Killer robots not just stuff of sci-fi anymore – Winnipeg Free Press
Canada’s naval commander recently told CBC News that his staff have started studying how unmanned vessels could enhance the country’s maritime defence forces. “We haven’t figured out what percentage we want,” said Vice-Admiral Angus Topshee, referring to how autonomous units might complement Canada’s conventional warships.
Truth is, they’re quite late to the game.
Amid conflict raging in Europe and the Middle East, and China menacing Taiwan, a new arms race is underway. Global military spending shattered records last year, rising by 6.8 per cent to US$2.4 trillion. And a significant portion of this is going toward the development and acquisition of lethal autonomous weapons systems — commonly known as killer robots.
These systems differ from semi-autonomous weapons, such as self-guided bombs, advanced air defence systems and standard military drones. These have existed for decades. A machine provides situational awareness, a human operator selects a target and the machine completes the attack.
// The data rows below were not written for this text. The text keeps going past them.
Computed properties of NiCu6Ge (P-6m2)

This crystal was modelled from PdCu6Ge (P-6m2) by replacing Pd by Ni.

Method
r2SCAN: meta-GGA DFT (VASP), gave the structure
HSE06: hybrid DFT (VASP), at the r2SCAN geometry
RPA@r2SCAN: random-phase approximation (VASP), at the r2SCAN geometry

Computing times, on virtual CPUs of a shared Intel Xeon server
Method | k-points | One run
r2SCAN (VASP) | 9×9×10 | 3 min on 4 CPUs
SCAN (VASP) | 9×9×10 | 14 min on 2 CPUs
MS1 (VASP) | 9×9×10 | 3 min on 6 CPUs
HSE06 (VASP) | 8×8×8 | 64 min on 16 CPUs
RPA@r2SCAN (VASP) | n/a | 2.3 h on 16 CPUs
One run is the wall time to compute the 8-atom cell from scratch, at fixed geometry with those k-points, plus any analysis of its bands, orbitals and charges, which differs between methods. HSE06 (VASP) takes its exact exchange from every second k-point along each axis. The RPA's time for a cell covers about twenty starts of its program, on the primitive cell and several k-meshes, which count as one run.

The properties listed below are for a state with no moment on Ni. The RPA's numerical error is about 5 meV per atom in a crystal with a clear gap and 15 in one without, or at times three times that, so it doesn't resolve smaller differences. Its formation energies count from magnetic elements whose own energies can be 0.1 to 0.2 eV per atom off. HSE06 tends to make a metal's bands too wide and its moments too large, so a GGA is often nearer to measurement. The density of states is a broadened average over interpolated bands, and can be 20% or more from the value at the Fermi level itself.

Structure
data_NiCu6Ge
_symmetry_space_group_name_H-M 'P-6m2'
_symmetry_Int_Tables_number 187
_cell_length_a 5.102
_cell_length_b 5.102
_cell_length_c 4.162
_cell_angle_alpha 90
_cell_angle_beta 90
_cell_angle_gamma 120
loop_
_atom_site_label
_atom_site_fract_x
_atom_site_fract_y
_atom_site_fract_z
Cu1 0.169 0.338 0
Cu2 0.5015 0.003 0.5
Ge1 0 0 0.5
Ni1 0.6667 0.3333 0

Properties
Property | Method and value
Formation energy (eV/atom) | r2SCAN gives 0.021, RPA@r2SCAN gives 0.010
Volume per atom (Å³) | r2SCAN gives 11.73
Density of states at E_F (states/eV per atom) | r2SCAN gives 0.34, HSE06 gives 0.24

It has no band gap in r2SCAN, and the states at the Fermi level are mainly Ni d and Cu d. It has none in HSE06 either.

Stability
At 0 K, the machine-learned potential SevenNet-l3i5 finds no imaginary vibration in a supercell of 64 atoms. In r2SCAN it is unstable against its elements.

Hf2Te2H3F (Fmmm)

This crystal was built from HfTeF2 (P4/mmm; itself a randomly generated crystal) by replacing 75% of the F by H in an ordered pattern.

How was it computed?
PBEsol: plane-wave DFT (VASP), gave the structure
PET-MAD-S 1.6: machine-learned potential, relaxed for itself

Computing times, on virtual CPUs of a shared server
Method | k-points | One run
PBEsol (VASP) | 7×7×7 | 2.2 min on 2 CPUs
HSE06 (VASP) | 4×4×4 | 9.9 min on 4 CPUs
PET-MAD-S 1.6 | n/a | under 1 s on 1 CPU
One run is the wall time to compute the 8-atom cell from scratch, at fixed geometry with those k-points, plus any analysis of its bands, orbitals and charges, which differs between methods.

A machine-learned potential finds that this structure, once disturbed, distorts and gains at least 234 meV per atom. The density of states is a broadened average over interpolated bands, and can be 20% or more from the value at the Fermi level itself.

Where are the atoms?
data_Hf2Te2H3F
_symmetry_space_group_name_H-M 'Fmmm'
_symmetry_Int_Tables_number 69
_cell_length_a 7.836
_cell_length_b 8.057
_cell_length_c 10.831
_cell_angle_alpha 90
_cell_angle_beta 90
_cell_angle_gamma 90
loop_
_atom_site_label
_atom_site_fract_x
_atom_site_fract_y
_atom_site_fract_z
H1 0.25 0.25 0
H2 0 0 0.5
F1 0 0 0
Te1 0 0.25 0.25
Hf1 0 0.2535 0

What does the calculation predict?
Property | Method and value
Formation energy (eV/atom) | PBEsol gives −0.631, PET-MAD-S 1.6 gives −0.760
Volume per atom (Å³) | PBEsol gives 21.37, PET-MAD-S 1.6 gives 22.09
Bulk modulus (GPa) | PET-MAD-S 1.6 gives 59
Density of states within 0.4 eV of E_F (states/eV per atom) | PBEsol gives 0.28

It has no band gap in PBEsol, and the states at the Fermi level are mainly Hf d and Te p.

What is known of its stability?
At 0 K, PET-MAD-S 1.6 finds a vibration that is very soft or unstable.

But huge leaps in artificial intelligence and machine learning have sparked an evolution in warfare, pushing the world into a new era. One where machines may eventually be granted the agency to identify and kill targets on their own, based solely off programming and algorithmic decision-making.
A UN report from 2021 claims the first real-world use of a fully autonomous drone, produced by a Turkish weapons manufacturer, took place in Libya, where it was unleashed to hunt down rebel fighters in March 2020.
Since then, the war in Ukraine has doubled as a laboratory for new digitally networked weapons platforms. Desperate to gain an edge in their grinding war of attrition, Ukrainian and Russian forces are reportedly now both using AI-powered drones capable of killing without human oversight.
The U.S. already has more than 800 active military AI projects — most of them relating to improving process and logistics efficiency. But last November, for the first time an American navy boat in the Persian Gulf successfully attacked a fake enemy target using live rockets, without any tactical direction from a human operator.
To compete with China, the Pentagon’s “Replicator” program aims to deploy thousands of autonomous weapons systems in multiple domains by the end of 2025. China under President Xi Jinping has for years implemented a doctrine of civil-military fusion, which seeks to align domestic private sector innovations in visual recognition, robotics and machine learning with Beijing’s military ambitions.
What’s more, all of this is occurring within a legal and regulatory vacuum. A decade of talks at the UN around addressing the legal, ethical and humanitarian complexities presented by killer robots have gone nowhere.
Proponents, a group which includes most military powers, envision intelligent weapons making war more humane and even reducing armed conflict by strengthening deterrence. They say the objective use of force by machines — which don’t experience stress, fatigue or hate — will also reduce civilian casualties and collateral damage in war zones. When accidents or abuses occur, many agree that the officer closest to the robot unit in the military hierarchy should be held responsible.
Critics instead desire a legally binding treaty that prohibits certain autonomous weapons and places strict controls on others. Led by the Campaign to Stop Killer Robots, which is supported by dozens of countries, their counterclaim is that outsourcing lethal force to computers risks making war more appealing. They suggest the technology remains unproven and will always be prone to making deadly errors. Then there is the possibility it falls into the hands of terrorist groups. Or despotic dictators use it to crush civilian uprisings.
Human rights organizations plan on raising these issues at the next UN General Assembly in late October. But efforts to achieve a global consensus-based treaty regarding lethal autonomous weapons systems is being gravely undermined by national interests and the rapid pace of technological development.
An alternate, albeit imperfect solution may be to forge a series of acceptable norms and understandings between countries, akin to a non-binding code of conduct. For example, the U.S. government’s political declaration on the responsible military use of AI calls for autonomous weapons to remain “within a responsible human chain of command and control.” Since being released in November 2023, it has been endorsed by 49 countries, including Canada.
But this cohort essentially encompasses America’s Western allies. It will be much harder to convince rival authoritarian regimes in Beijing, Moscow and elsewhere to limit their use of the technology for the collective good.
All told, killer robots — a fixture of 20th-century science fiction — look set to become a staple of 21st-century conflict.
Kyle Hiebert is a Winnipeg-based researcher and political risk analyst, and the former deputy editor of the Africa Conflict Monitor.